### TASK ITEM
Set down all of the entries exactly, leaving nothing out.

----- RECORD EXTRACTS -----

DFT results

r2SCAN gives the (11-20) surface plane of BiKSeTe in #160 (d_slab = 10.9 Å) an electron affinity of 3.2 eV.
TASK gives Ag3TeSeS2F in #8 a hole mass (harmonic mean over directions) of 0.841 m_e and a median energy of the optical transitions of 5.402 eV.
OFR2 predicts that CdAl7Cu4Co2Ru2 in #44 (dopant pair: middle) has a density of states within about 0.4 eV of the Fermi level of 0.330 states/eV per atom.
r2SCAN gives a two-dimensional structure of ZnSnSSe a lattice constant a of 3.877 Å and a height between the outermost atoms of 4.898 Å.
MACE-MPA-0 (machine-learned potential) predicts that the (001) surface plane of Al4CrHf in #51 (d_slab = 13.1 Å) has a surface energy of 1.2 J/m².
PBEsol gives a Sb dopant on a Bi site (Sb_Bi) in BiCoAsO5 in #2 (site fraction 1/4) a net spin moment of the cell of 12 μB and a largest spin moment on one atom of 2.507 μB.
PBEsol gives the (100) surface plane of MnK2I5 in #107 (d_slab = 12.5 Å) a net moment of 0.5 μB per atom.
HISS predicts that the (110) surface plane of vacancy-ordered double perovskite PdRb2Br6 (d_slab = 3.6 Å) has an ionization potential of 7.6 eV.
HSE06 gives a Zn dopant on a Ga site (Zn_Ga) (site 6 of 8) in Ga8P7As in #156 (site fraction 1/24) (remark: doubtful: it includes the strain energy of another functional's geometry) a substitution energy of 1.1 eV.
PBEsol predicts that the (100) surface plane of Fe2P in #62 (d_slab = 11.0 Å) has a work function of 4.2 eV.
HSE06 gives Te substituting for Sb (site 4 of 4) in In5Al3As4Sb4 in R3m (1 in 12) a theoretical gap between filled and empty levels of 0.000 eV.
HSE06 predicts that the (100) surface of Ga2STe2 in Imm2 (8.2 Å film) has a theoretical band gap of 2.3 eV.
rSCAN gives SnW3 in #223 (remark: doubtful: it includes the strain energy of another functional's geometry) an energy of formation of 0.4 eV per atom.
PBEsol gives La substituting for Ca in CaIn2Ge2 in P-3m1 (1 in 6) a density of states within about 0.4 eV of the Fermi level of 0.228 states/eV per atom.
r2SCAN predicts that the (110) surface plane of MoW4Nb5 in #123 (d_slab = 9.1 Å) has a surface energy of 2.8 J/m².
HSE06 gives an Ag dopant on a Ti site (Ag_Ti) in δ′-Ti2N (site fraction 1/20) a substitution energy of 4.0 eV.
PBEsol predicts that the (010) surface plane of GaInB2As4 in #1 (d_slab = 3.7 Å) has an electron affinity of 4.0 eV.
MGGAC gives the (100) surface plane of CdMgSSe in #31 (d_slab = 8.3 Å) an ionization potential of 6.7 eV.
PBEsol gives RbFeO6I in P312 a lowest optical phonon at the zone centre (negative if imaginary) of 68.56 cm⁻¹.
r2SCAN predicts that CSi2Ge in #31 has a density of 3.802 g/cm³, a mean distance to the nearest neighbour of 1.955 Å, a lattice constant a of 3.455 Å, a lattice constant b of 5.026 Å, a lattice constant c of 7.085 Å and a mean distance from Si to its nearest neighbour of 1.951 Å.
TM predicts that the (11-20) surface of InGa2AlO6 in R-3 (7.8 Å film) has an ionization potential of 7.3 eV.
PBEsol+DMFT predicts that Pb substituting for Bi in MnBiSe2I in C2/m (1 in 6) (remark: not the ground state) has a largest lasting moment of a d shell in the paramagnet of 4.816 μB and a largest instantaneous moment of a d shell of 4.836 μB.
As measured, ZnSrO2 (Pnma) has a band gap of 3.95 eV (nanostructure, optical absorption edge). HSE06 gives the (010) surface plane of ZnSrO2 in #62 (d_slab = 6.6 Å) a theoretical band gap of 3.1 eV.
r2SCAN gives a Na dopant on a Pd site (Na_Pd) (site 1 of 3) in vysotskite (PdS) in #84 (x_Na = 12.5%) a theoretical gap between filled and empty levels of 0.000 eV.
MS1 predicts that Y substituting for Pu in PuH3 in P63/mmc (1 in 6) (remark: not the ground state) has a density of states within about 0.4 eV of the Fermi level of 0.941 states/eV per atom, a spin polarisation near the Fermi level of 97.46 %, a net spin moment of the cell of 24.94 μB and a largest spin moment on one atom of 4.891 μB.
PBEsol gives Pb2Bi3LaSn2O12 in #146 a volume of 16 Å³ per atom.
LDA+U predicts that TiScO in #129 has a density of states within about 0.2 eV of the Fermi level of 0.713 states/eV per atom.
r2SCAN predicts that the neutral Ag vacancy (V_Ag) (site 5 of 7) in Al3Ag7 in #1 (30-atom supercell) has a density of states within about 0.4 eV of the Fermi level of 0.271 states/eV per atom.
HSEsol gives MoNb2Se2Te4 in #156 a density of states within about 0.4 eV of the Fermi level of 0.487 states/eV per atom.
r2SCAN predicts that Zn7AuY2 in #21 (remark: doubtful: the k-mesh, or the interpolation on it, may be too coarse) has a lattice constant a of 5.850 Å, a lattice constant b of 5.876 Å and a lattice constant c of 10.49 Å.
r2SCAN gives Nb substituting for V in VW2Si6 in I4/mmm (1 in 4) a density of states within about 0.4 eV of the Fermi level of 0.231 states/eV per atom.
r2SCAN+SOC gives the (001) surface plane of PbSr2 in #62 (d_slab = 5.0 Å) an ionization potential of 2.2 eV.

-----

### TASK RESULT
DFT results

r2SCAN gives the (11-20) surface plane of BiKSeTe in #160 (d_slab = 10.9 Å) an electron affinity of 3.2 eV.
TASK gives Ag3TeSeS2F in #8 a hole mass (harmonic mean over directions) of 0.841 m_e and a median energy of the optical transitions of 5.402 eV.
OFR2 predicts that CdAl7Cu4Co2Ru2 in #44 (dopant pair: middle) has a density of states within about 0.4 eV of the Fermi level of 0.330 states/eV per atom.
r2SCAN gives a two-dimensional structure of ZnSnSSe a lattice constant a of 3.877 Å and a height between the outermost atoms of 4.898 Å.
MACE-MPA-0 (machine-learned potential) predicts that the (001) surface plane of Al4CrHf in #51 (d_slab = 13.1 Å) has a surface energy of 1.2 J/m².
PBEsol gives a Sb dopant on a Bi site (Sb_Bi) in BiCoAsO5 in #2 (site fraction 1/4) a net spin moment of the cell of 12 μB and a largest spin moment on one atom of 2.507 μB.
PBEsol gives the (100) surface plane of MnK2I5 in #107 (d_slab = 12.5 Å) a net moment of 0.5 μB per atom.
HISS predicts that the (110) surface plane of vacancy-ordered double perovskite PdRb2Br6 (d_slab = 3.6 Å) has an ionization potential of 7.6 eV.
HSE06 gives a Zn dopant on a Ga site (Zn_Ga) (site 6 of 8) in Ga8P7As in #156 (site fraction 1/24) (remark: doubtful: it includes the strain energy of another functional's geometry) a substitution energy of 1.1 eV.
PBEsol predicts that the (100) surface plane of Fe2P in #62 (d_slab = 11.0 Å) has a work function of 4.2 eV.
HSE06 gives Te substituting for Sb (site 4 of 4) in In5Al3As4Sb4 in R3m (1 in 12) a theoretical gap between filled and empty levels of 0.000 eV.
HSE06 predicts that the (100) surface of Ga2STe2 in Imm2 (8.2 Å film) has a theoretical band gap of 2.3 eV.
rSCAN gives SnW3 in #223 (remark: doubtful: it includes the strain energy of another functional's geometry) an energy of formation of 0.4 eV per atom.
PBEsol gives La substituting for Ca in CaIn2Ge2 in P-3m1 (1 in 6) a density of states within about 0.4 eV of the Fermi level of 0.228 states/eV per atom.
r2SCAN predicts that the (110) surface plane of MoW4Nb5 in #123 (d_slab = 9.1 Å) has a surface energy of 2.8 J/m².
HSE06 gives an Ag dopant on a Ti site (Ag_Ti) in δ′-Ti2N (site fraction 1/20) a substitution energy of 4.0 eV.
PBEsol predicts that the (010) surface plane of GaInB2As4 in #1 (d_slab = 3.7 Å) has an electron affinity of 4.0 eV.
MGGAC gives the (100) surface plane of CdMgSSe in #31 (d_slab = 8.3 Å) an ionization potential of 6.7 eV.
PBEsol gives RbFeO6I in P312 a lowest optical phonon at the zone centre (negative if imaginary) of 68.56 cm⁻¹.
r2SCAN predicts that CSi2Ge in #31 has a density of 3.802 g/cm³, a mean distance to the nearest neighbour of 1.955 Å, a lattice constant a of 3.455 Å, a lattice constant b of 5.026 Å, a lattice constant c of 7.085 Å and a mean distance from Si to its nearest neighbour of 1.951 Å.
TM predicts that the (11-20) surface of InGa2AlO6 in R-3 (7.8 Å film) has an ionization potential of 7.3 eV.
PBEsol+DMFT predicts that Pb substituting for Bi in MnBiSe2I in C2/m (1 in 6) (remark: not the ground state) has a largest lasting moment of a d shell in the paramagnet of 4.816 μB and a largest instantaneous moment of a d shell of 4.836 μB.
As measured, ZnSrO2 (Pnma) has a band gap of 3.95 eV (nanostructure, optical absorption edge). HSE06 gives the (010) surface plane of ZnSrO2 in #62 (d_slab = 6.6 Å) a theoretical band gap of 3.1 eV.
r2SCAN gives a Na dopant on a Pd site (Na_Pd) (site 1 of 3) in vysotskite (PdS) in #84 (x_Na = 12.5%) a theoretical gap between filled and empty levels of 0.000 eV.
MS1 predicts that Y substituting for Pu in PuH3 in P63/mmc (1 in 6) (remark: not the ground state) has a density of states within about 0.4 eV of the Fermi level of 0.941 states/eV per atom, a spin polarisation near the Fermi level of 97.46 %, a net spin moment of the cell of 24.94 μB and a largest spin moment on one atom of 4.891 μB.
PBEsol gives Pb2Bi3LaSn2O12 in #146 a volume of 16 Å³ per atom.
LDA+U predicts that TiScO in #129 has a density of states within about 0.2 eV of the Fermi level of 0.713 states/eV per atom.
r2SCAN predicts that the neutral Ag vacancy (V_Ag) (site 5 of 7) in Al3Ag7 in #1 (30-atom supercell) has a density of states within about 0.4 eV of the Fermi level of 0.271 states/eV per atom.
HSEsol gives MoNb2Se2Te4 in #156 a density of states within about 0.4 eV of the Fermi level of 0.487 states/eV per atom.
r2SCAN predicts that Zn7AuY2 in #21 (remark: doubtful: the k-mesh, or the interpolation on it, may be too coarse) has a lattice constant a of 5.850 Å, a lattice constant b of 5.876 Å and a lattice constant c of 10.49 Å.
r2SCAN gives Nb substituting for V in VW2Si6 in I4/mmm (1 in 4) a density of states within about 0.4 eV of the Fermi level of 0.231 states/eV per atom.
r2SCAN+SOC gives the (001) surface plane of PbSr2 in #62 (d_slab = 5.0 Å) an ionization potential of 2.2 eV.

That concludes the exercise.